In general, the festival's top end (the national artists) and bottom end (students) were well showcased. It was the middle — the local professional musicians — who might have been underutilized; it is their fan base, after all, that serves as the backbone audience for all jazz in the region.
The festival is on a three-year mission to become a viable event. As an investment in the cultural life of Bellevue, it also has to deliver returns and cover a budget that climbs well into the five figures just to pay the artists. The concerts in the Meydenbauer Center consistently drew audiences in the range of 400 to 600 people; Seattle singer Greta Matassa's quartet filled the showroom of the Sherman Clay piano store; the late-night jam sessions at the Courtyard by Marriott hotel also drew healthy crowds who were treated to appearances by several members of the Mingus band as well as Lubambo and Malone.
If anything held back the festival, it was its physical surroundings. Downtown Bellevue, like many new cities, was built for cars and commerce, with wide streets and long blocks intimidating to pedestrians. New construction of high-rises frequently cut off sidewalks. Although a handful of venues were clustered conveniently along Bellevue Way, others (including Meydenbauer) were scattered over some 20 square blocks, too far for a comfortable walk. Essentially, the festival's interface did not measure up to the content.

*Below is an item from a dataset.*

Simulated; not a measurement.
{"formula": "Sr2AlUS6", "space_group": "P2_1/c", "property": "electric field gradients and quadrupole couplings", "method": {"name": "r²SCAN", "program": "dft", "known_error": "In our tests on 74 crystals, none a known magnet or with a U, 83 quadrupole couplings lay typically 10% from the measured ones, but small ones can be far off, and in four salts with nearly degenerate d orbitals Fe's Mössbauer splittings were mostly 1.6 to 3 times too large."}, "notes": ["The gradients are for atoms at rest. Vzz is the tensor's principal value of largest size. A coupling is the size of eQVzz/h, for the isotope's tabulated quadrupole moment Q (Stone, IAEA, INDC(NDS)-0833, 2021). A site's number counts its element's sites in the structure's order.", "Spin–orbit coupling is left out, which can move the gradients at and beside U. In our tests it moved some heavy elements' by next to nothing, and Bi's in Bi₂Se₃ by over half.", "The gradients are those of the magnetic state, whose order, uneven filling of the orbitals or slight distortion can give a site a gradient or an asymmetry that the structure's symmetry forbids. Where it makes a site's atoms differ, the largest is given. An NQR line leaves out the hyperfine field of that order, which would split it.", "The remaining notes are on the crystal's structure and ground state.", "A partly filled 5f shell has several states in r²SCAN, and a calculation can end in one that is up to 0.1 eV per atom above the lowest, with another gap and another ranking of the magnetic orders.", "The ground state's moments on uranium are the spins alone, without the orbital moments that spin–orbit coupling brings. The real moments on uranium, and their order, may be quite different, or they may vanish.", "r²SCAN puts the filled 5f levels of uranium too high and the empty ones too low, so the real gap may be much wider than r²SCAN's.", "With spin–orbit coupling a gap in r²SCAN is usually too narrow, so it needn't be nearer the real one than the gap without.", "r²SCAN can choose the wrong magnetic order, or give one to a crystal that really has none."], "caution": "Some of these results are doubtful; see the notes after them.", "values": {"sites": {"Sr": {"Vzz_1e21_V_per_m2": -2.62, "asymmetry": 0.29, "isotope": "87Sr", "quadrupole_coupling_size_MHz": 19.3, "highest_NQR_line_MHz": 3.2}, "Al": {"Vzz_1e21_V_per_m2": 0.47, "asymmetry": 0.46, "Vzz_axis": "towards a neighbouring S", "isotope": "27Al", "quadrupole_coupling_size_MHz": 1.66, "highest_NQR_line_MHz": 0.479}, "U": {"Vzz_1e21_V_per_m2": null}, "S1": {"Vzz_1e21_V_per_m2": 3.52, "asymmetry": 0.56, "isotope": "33S", "quadrupole_coupling_size_MHz": 5.9, "highest_NQR_line_MHz": 3.1}, "S2": {"Vzz_1e21_V_per_m2": 3.75, "asymmetry": 0.58, "isotope": "33S", "quadrupole_coupling_size_MHz": 6.29, "highest_NQR_line_MHz": 3.32}, "S3": {"Vzz_1e21_V_per_m2": 3.86, "asymmetry": 0.16, "isotope": "33S", "quadrupole_coupling_size_MHz": 6.47, "highest_NQR_line_MHz": 3.25}}}, "structure": {"cell": {"a": 6.769, "b": 7.055, "c": 11.795, "beta": 124.49}, "sites": [["Sr", "4e", 0.2263, 0.0699, 0.7469], ["Al", "2a", 0, 0, 0], ["U", "2d", 0.5, 0, 0.5], ["S", "4e", 0.1463, 0.21, 0.4555], ["S", "4e", 0.2483, 0.6928, 0.4562], ["S", "4e", 0.3267, 0.0154, 0.2399]], "relaxed_in": "r²SCAN", "starting_structure": "a calculated one from the Alexandria database"}, "ground_state": {"method": "r²SCAN", "program": "dft", "energy_above_hull_meV_per_atom": 46, "magnetic_order": "antiferromagnetic"}, "notes_on_the_results": {"notes": ["In 10²¹ V/m², Vzz comes out as −6.49 (asymmetry 0.81) at U. That isn't given as a value, since the f shell may be partly filled, and this calculation can't be relied on for which of its orbitals are filled.", "By Löwdin's projections, Al's p orbital along the axis of Vzz holds 0.56 electrons, and the two across it 0.57 each on average. These counts move charge from anions to cations, so they compare only between sites with like neighbours, and to about 0.03 electron. In our tests an imbalance of under 0.2 electron followed the gradient poorly.", "Where the asymmetry is near 1, Vzz's sign and axis say little."]}, "run_times": {"this_property": ["r²SCAN single point with electric field gradients (20 atoms, 90 k-points, spin-polarised): 81 s on 16 vCPUs (Intel Xeon).", "r²SCAN single point (20 atoms, 90 k-points, spin-polarised): 90 s on 16 vCPUs (Intel Xeon).", "Together these used 46 vCPU-minutes."]}}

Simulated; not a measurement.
{"formula": "Zr3Ir2PdZnGa2", "space_group": "Amm2", "property": "relaxed structure and formation energy", "method": {"name": "r²SCAN", "program": "dft", "known_error": "On alloys and other crystals with few anions or none in our tests, it missed measured formation enthalpies by 0.05 eV per atom and volumes by 1.5% on average. Its competing phases and elements may have used any of our builds. Put on one zero, their energies agreed within 0.13 meV per atom in nine of ten, but about one magnetic run in fifty ended in another state."}, "notes": ["The values with spin–orbit coupling rest on a further run, with no atom moved. All the others leave it out.", "The hull is built from a list of measured and predicted phases of these elements, in the same method. Most of those were relaxed by a learned potential and then loosely by DFT, which in a few left the potential's cell as it was.", "In our tests the cohesive energies of 22 transition metals missed by 0.4 eV per atom on average, and a compound carries its elements' errors in proportion.", "The states at the Fermi level are averaged over about 0.1 eV.", "A label such as Zr1 counts that element's sites, in the structure's order.", "Our list of phases has no other structure of this formula, so none was compared."], "values": {"formation_energy_eV_per_atom": -0.857, "energy_above_hull_meV_per_atom": 0, "cohesive_energy_eV_per_atom": 5.59, "band_gap_eV": 0.0, "states_at_fermi_level_per_eV_per_atom": 0.44, "unenhanced_sommerfeld_coefficient_mJ_per_K2_per_mol_of_atoms": 1.03, "density_g_per_cm3": 10.44, "volume_Å3_per_atom": 17.14, "magnetic_order": "none", "formation_energy_with_spin_orbit_eV_per_atom": -0.854, "band_gap_with_spin_orbit_eV": 0.0, "states_at_fermi_level_with_spin_orbit_per_eV_per_atom": 0.47, "dimensions_of_bonding": 3, "is_polar": true, "nearest_neighbours_Å": {"Pd–Ga": 2.57, "Pd–Zn": 2.61, "Ir–Ga": 2.67, "Zr–Ir": 2.78}, "neighbours": {"Zr1": "4 Ir at 2.79 Å, 2 Zn at 2.90 Å, 1 Pd at 2.93 Å, 4 Ga at 3.10 Å and 2 Zr at 3.37 Å", "Zr2": "4 Ir (2 at 2.78 and 2 at 2.79 Å), 1 Pd at 2.92 Å, 4 Ga (2 at 2.94 and 2 at 3.09 Å), 2 Zn at 3.06 Å and 2 Zr at 3.37 Å", "Ir": "2 Ga at 2.67 and 2.69 Å, 1 Zn at 2.70 Å and 6 Zr (2 at 2.78 and 4 at 2.79 Å)", "Pd": "4 Ga at 2.57 Å, 2 Zn at 2.61 Å and 3 Zr (2 at 2.92 and 1 at 2.93 Å)", "Zn": "2 Pd at 2.61 Å, 2 Ir at 2.70 Å and 6 Zr (2 at 2.90 and 4 at 3.06 Å)", "Ga": "2 Pd at 2.57 Å, 2 Ir at 2.67 and 2.69 Å and 6 Zr (2 at 2.94, 2 at 3.09 and 2 at 3.10 Å)"}, "shortest_distances_of_other_pairs_Å": {"Ir–Ir": 3.37, "Pd–Pd": 3.37, "Zn–Zn": 3.37, "Ga–Ga": 3.37, "Zn–Ga": 3.4}, "lowest_mixture_of_other_formulas": [{"formula": "ZrIrGa", "space_group": "P-62m", "share_of_atoms": 0.333, "formation_energy_eV_per_atom": -0.932, "structure_is_by_analogy": true}, {"formula": "ZrPdGa", "space_group": "P2_1/m", "share_of_atoms": 0.333, "formation_energy_eV_per_atom": -0.814, "structure_is_by_analogy": true}, {"formula": "ZrIrZn", "space_group": "Cmcm", "share_of_atoms": 0.333, "formation_energy_eV_per_atom": -0.81, "structure_is_from": "Alexandria"}], "energy_above_that_mixture_meV_per_atom": -4}, "structure": {"cell": {"a": 3.369, "b": 12.574, "c": 7.282}, "sites": [["Zr", "2a", 0, 0, 0], ["Zr", "4d", 0, 0.1993, 0.3915], ["Ir", "4e", 0.5, 0.1682, 0.0927], ["Pd", "2a", 0, 0, 0.5979], ["Zn", "2b", 0.5, 0, 0.3237], ["Ga", "4e", 0.5, 0.1343, 0.7286]], "relaxed_in": "r²SCAN", "before_relaxation": {"source": "a calculated one from the Open Quantum Materials Database", "space_group": "Amm2", "cell": {"a": 3.475, "b": 12.526, "c": 7.261}, "sites": [["Zr", "2a", 0, 0, 0], ["Zr", "4d", 0, 0.2025, 0.384], ["Ir", "4e", 0.5, 0.168, 0.0876], ["Pd", "2a", 0, 0, 0.5921], ["Zn", "2b", 0.5, 0, 0.3228], ["Ga", "4e", 0.5, 0.1326, 0.7216]]}}, "notes_on_the_results": {"notes": ["DFT reaches this structure both by itself and after a learned potential has taken the relaxation's first steps. No distortion of lower symmetry was looked for, except any that an order of spins or orbitals brings, so the crystal may be unstable against one.", "The formation energy is relative to ω-Zr (lower in r²SCAN than its usual form), fcc Ir, fcc Pd (ferromagnetic in r²SCAN, unlike the real metal; the moments lower that metal by about 10 meV per Pd atom), hcp Zn and α-Ga.", "No lower state came from starting with parallel or opposed spins."]}, "run_times": {"relaxation_and_ground_state": ["The learned potential PET-MAD, first guess at the structure, which DFT may not use (9 atoms): 10 s on 4 vCPUs (AMD EPYC).", "r²SCAN single point, 10 runs (9 atoms): from 14 s (240 k-points, light settings) to 44 s (600 k-points) on 4 vCPUs (AMD EPYC), summing to 4.0 min.", "r²SCAN single point, 5 runs (spin-polarised, light settings): from 14 s (9 atoms, 224 k-points) to 21 s (18 atoms, 120 k-points) on 16 vCPUs (AMD EPYC), summing to 90 s.", "r²SCAN relaxation (9 atoms, 240 k-points, 8 steps): 17 s on 16 vCPUs (AMD EPYC).", "r²SCAN relaxation (9 atoms, 120 k-points, 5 steps): 27 s on 4 vCPUs (AMD EPYC).", "r²SCAN single point with band energies (9 atoms, 288 k-points, bands at 228 k-points): 11 s on 16 vCPUs (AMD EPYC).", "r²SCAN single point with density of states (9 atoms, 144 k-points, 1,152-point k-mesh for the density of states): 13 s on 16 vCPUs (AMD EPYC).", "r²SCAN+SOC single point with density of states (9 atoms, 144 k-points, 1,152-point k-mesh for the density of states): 34 s on 16 vCPUs (AMD EPYC).", "Together these used 62 vCPU-minutes."]}}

Meydenbauer is not a pure performance hall, but a mixed-use facility. The theater, where most of the performances were held, is a comfortable if austere room. But the Center Hall, where Reeves and the Mingus band performed, was designed to house large conventions and banquets (like the alumni meeting of a college sorority in there on the jazz festival's final night).
The open jam sessions were similarly held in a hotel meeting room set up with tables and chairs. Musicians reported it an improvement from last year, when the sessions were held in a noisy bar.

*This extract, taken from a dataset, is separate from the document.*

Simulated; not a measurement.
{"formula": "NiCu5Ga2", "space_group": "Pbam", "property": "optical response and colour of a metal", "method": {"name": "r²SCAN", "program": "dft", "known_error": "In our tests on 21 metals, its reflectance near 633 nm missed the measured one by 4 percentage points in the median, but by 19 to 28 in copper, TiN and AuAl₂, and in an earlier test by 38 in VN."}, "notes": ["The spectrum is that of independent particles, without local fields or spin–orbit coupling. The free electrons' damping isn't calculated, but taken as 0.1 eV. The transitions between bands are smeared by 0.1 eV, and their lifetimes, which would smooth peaks and dips, are left out.", "A reflectance is a flat surface's at normal incidence, and the colour is that of its mirror reflection in daylight. They and ε are means over polarisations. The film is free-standing and has that mean ε, and the sunlight is AM1.5G. The sphere is far smaller than the wavelength, and a value for a range is a mean over photon energy.", "r²SCAN puts the filled d bands of Cu too high, so any transitions from them begin too low, in a true metal by some tenths of an eV.", "The lowest plasmon is taken as the first energy at which ε₁ rises through zero with an ε₂ under 2, or under 5 if that zero is sharp. The strongest peak of energy loss can lie far higher. Over 8 eV ε₁ often grazes zero, so the plasmon can be many eV wide, and another zero could have counted. Its energy hasn't been tested against measurement."], "structure": {"cell": {"a": 5.153, "b": 10.323, "c": 3.589}, "sites": [["Ni", "2a", 0, 0, 0], ["Cu", "2c", 0, 0.5, 0], ["Cu", "4g", 0.0135, 0.2516, 0], ["Cu", "4h", 0.2408, 0.6276, 0.5], ["Ga", "4h", 0.2327, 0.8801, 0.5]], "relaxed_in": "r²SCAN", "starting_structure": "a calculated one from the Alexandria database"}, "values": {"unscreened_plasma_energy_of_free_electrons_eV": 6.51, "least_unscreened_plasma_energy_over_polarisations_eV": 6.28, "polarisation_of_plasmon_and_onset": "none, as they are those of the mean ε", "lowest_plasmon_eV": 16.27, "interband_onset_eV": null, "reflectance_percent": {"450 nm": 59, "550 nm": 62, "633 nm": 61, "650 nm": 63}, "permittivity_at_633_nm": {"ε1": -7.5, "ε2": 15}, "interband_ε2": {"0.5 eV": 96, "0.75 eV": 38, "1 eV": 18, "1.25 eV": 12, "1.5 eV": 11, "2 eV": 15, "3 eV": 8.1, "5 eV": 7.7}, "plasmonic_quality_−ε1/ε2_at_633_nm": 0.51, "colour_CIELAB": {"L*": 83, "a*": -2, "b*": 2, "C*": 3}, "sunlight_absorbed_by_an_opaque_piece_percent": 27, "daylight_through_a_10_nm_film_percent": 27, "width_of_hyperbolic_range_eV": 0.0, "absorption_of_a_small_sphere_in_water_um2_per_um3": {"400 to 700 nm": 21, "700 to 1350 nm": 3.9}, "mean_interband_ε2_from_800_to_2500_nm": 29}, "ground_state": {"method": "r²SCAN", "program": "dft", "energy_above_hull_meV_per_atom": 28, "magnetic_order": "none"}, "notes_on_the_results": {"notes": ["The free electrons' plasma energy is 6.51 eV (6.3 along a, 6.6 along b and 6.7 along c). With the transitions between bands, the lowest plasmon lies at 16.27 eV, where the mean ε₁ rises through zero and ε₂, with the free electrons' part, is 1.1.", "Up to 8 eV, the mean ε₂ of the transitions between bands has a local peak of 16 at 2.2 eV. It is already over 1 at 0.3 eV, the lowest energy that is looked at, so no onset is given. A clear window, in which it stays under 1 just above the plasmon, is looked for only where the plasmon lies under 5 eV.", "At 633 nm, depending on the polarisation, it reflects 61% along a, 58% along b and 64% along c, a contrast of 6 points.", "The absorption of a small sphere of it in water has no strong, clear peak between 0.5 and 5 eV, but rises to 64 μm² per μm³ by 5 eV. The sphere's plasmon needs ε₁ near −3.5 and a small ε₂.", "From 4.35 eV to 4.64 eV, ε₁ is negative for one polarisation and positive for another. But to count as hyperbolic it has to be larger in size than ε₂ in both, and no such range is 0.05 eV wide. Within that stretch it comes nearest at 4.44 eV, where ε is 0.21 + 7.8i along a, −0.26 + 7.8i along b and −0.45 + 8.7i along c."]}, "run_times": {"this_property": ["r²SCAN single point with independent-particle optics (16 atoms, 288 k-points, 144-point k-mesh for the optics, 214 bands, k·p interpolation between the k-points): 5.9 min on 4 vCPUs (Intel Xeon)."]}}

The smaller venues were a mix of bars and restaurants, some more intimate than others. Singer Trish Hatley's shows at El Gaucho got a bit lost in the cacophony of the vast dining room. Trumpeter Thomas Marriott performed Saturday with his trio in a bar off the lobby of the Westin, a beautiful room of suitable scale with large doors that opened to a pedestrian walkway. But he had to contend with the noise coming from the lobby and the walkway used by shoppers at Bellevue Square.
Other musicians had to settle for more prosaic spaces: Pianist Bill Anschell had to bring his own electric keyboard to play the bar at the Sheraton Hotel; guitarist Dave Peterson's trio performed in the loft at the Rock Bottom Brewery & Restaurant next to the pool table and projection TV. In each case the music overcame the setting.